A high repetition rate fs laser (HRRFS) was employed as the laser source, which emits 800 nm, 70 fs, and 250 kHz mode-locked pulses. The laser beam was focused via a $50 \times$ objective lens (numerical $aperture = 0.8$ ) into the glass sample. The glass sample was put on an XYZ motorized stage with its top facet perpendicular to the laser beam, as shown in Fig. 1. Laser processed lines vertical to the surface of the glass sample were written inside the glass sample with a length of 1.5 mm, using sample translation in the vertical (Z) direction at the speed of $6 μ m / s$ . The pulse energy was varied from 2.0 up to 3.52 mJ. After irradiation, the glass sample was cut along the plane perpendicular to the written lines and polished to optical quality so as to expose the cross sections of the laser processed lines for elemental analysis. The elemental distribution of the ions around the focal point in the glass sample was characterized with an electro-probe microanalyzer (EPMA, JEOL, model JSM-6700F). We confirmed that there was no apparent change in the element distribution along the $Z$ direction. The confocal fluorescence spectra were measured by a Raman spectrometer (JOBLN-YVON, T6400) with a 785 nm laser excitation.

Figure 1.Experimental scheme of laser processing lines along the $Z$ axis inside the oxyfluoride glass.

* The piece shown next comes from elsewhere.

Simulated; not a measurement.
{"formula": "LaYPd2", "space_group": "Amm2", "property": "plasma frequency and Fermi velocity", "method": {"name": "r²SCAN", "program": "The DFT code and BoltzTraP2 26.3.1", "known_error": "In our tests on 28 metals, its plasma frequencies missed the measured ones by 13% in the median and were mostly too high, most of all in the magnets Fe and FeSn, at 1.7 and 2.6 times the measured."}, "notes": ["BoltzTraP2 interpolated the bands from 369 irreducible k-points. The sums over the Fermi surface are at 300 K, without spin–orbit coupling. The plasma frequency is Drude's, unscreened. All electrons are taken to have one mean free path λ, which isn't calculated. Correlations that make electrons heavier are left out."], "caution": "The crystal's structure or ground state is in some doubt; see the notes after the results.", "structure": {"cell": {"a": 4.64, "b": 3.836, "c": 10.759}, "sites": [["La", "2a", 0, 0, 0], ["Y", "2b", 0.5, 0, 0.2719], ["Pd", "2a", 0, 0, 0.726], ["Pd", "2b", 0.5, 0, 0.5544]], "relaxed_in": "r²SCAN", "starting_structure": "a calculated one from the Open Quantum Materials Database"}, "values": {"plasma_frequency_eV": 4.19, "rms_fermi_velocity_1e5_m_per_s": 5.11, "resistivity_times_mean_free_path_1e-16_ohm_m2": 14.8, "lowest_plasma_frequency_eV": 3.39, "highest_plasma_frequency_eV": 4.72, "resistivity_times_mean_free_path_along_best_axis_1e-16_ohm_m2": 11.8, "resistivity_times_mean_free_path_along_worst_axis_1e-16_ohm_m2": 21.1}, "ground_state": {"method": "r²SCAN", "program": "dft", "energy_above_hull_meV_per_atom": 11, "magnetic_order": "none"}, "notes_on_the_results": {"notes": ["The plasma frequency is 4.72 eV along a, 4.36 along b and 3.39 along c, with a root mean square of 4.19. On their own k-mesh, these sums have 0.62 states per eV and atom at the Fermi level.", "The resistivity times λ is 11.8 × 10⁻¹⁶ Ω m² along a, 14.1 along b and 21.1 along c, with a harmonic mean of 14.8.", "The remaining notes are on the crystal's structure and ground state.", "Another structure of this formula, one built by analogy with a form of LaThPd₂, in space group P2_1/m, lies 5 meV per atom below the crystal."]}, "run_times": {"this_property": ["r²SCAN single point with band energies, 3 runs (4 atoms, 480 k-points): from 16 s (bands at 136 k-points) to 26 s (bands at 369 k-points) on 4 vCPUs (AMD EPYC), summing to 65 s.", "BoltzTraP2, band interpolation and Boltzmann transport, 2 runs (4 atoms, 3 bands): 5 s (136 irreducible k-points) and 5 s (369 irreducible k-points) on 4 vCPUs (AMD EPYC).", "Together these used 5.0 vCPU-minutes."]}}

To determine the element distribution in the laser-affected zone, the EPMA measurement was performed on the samples. Figure 2 shows the relative concentration of glass modifier ${Ca}^{2 +}$ and ${Yb}^{3 +}$ ions in the laser modified region with different pulse energy.

Figure 2.EPMA mapping showing the distribution of (a)–(d) ${Ca}^{2 +}$ and (e)–(h) ${Yb}^{3 +}$ in the glass with different pulse energies. (a), (e) 2 μJ, (b), (f) 2.72 μJ, (c), (g) 3.12 μJ, (d), (h) 3.52 μJ.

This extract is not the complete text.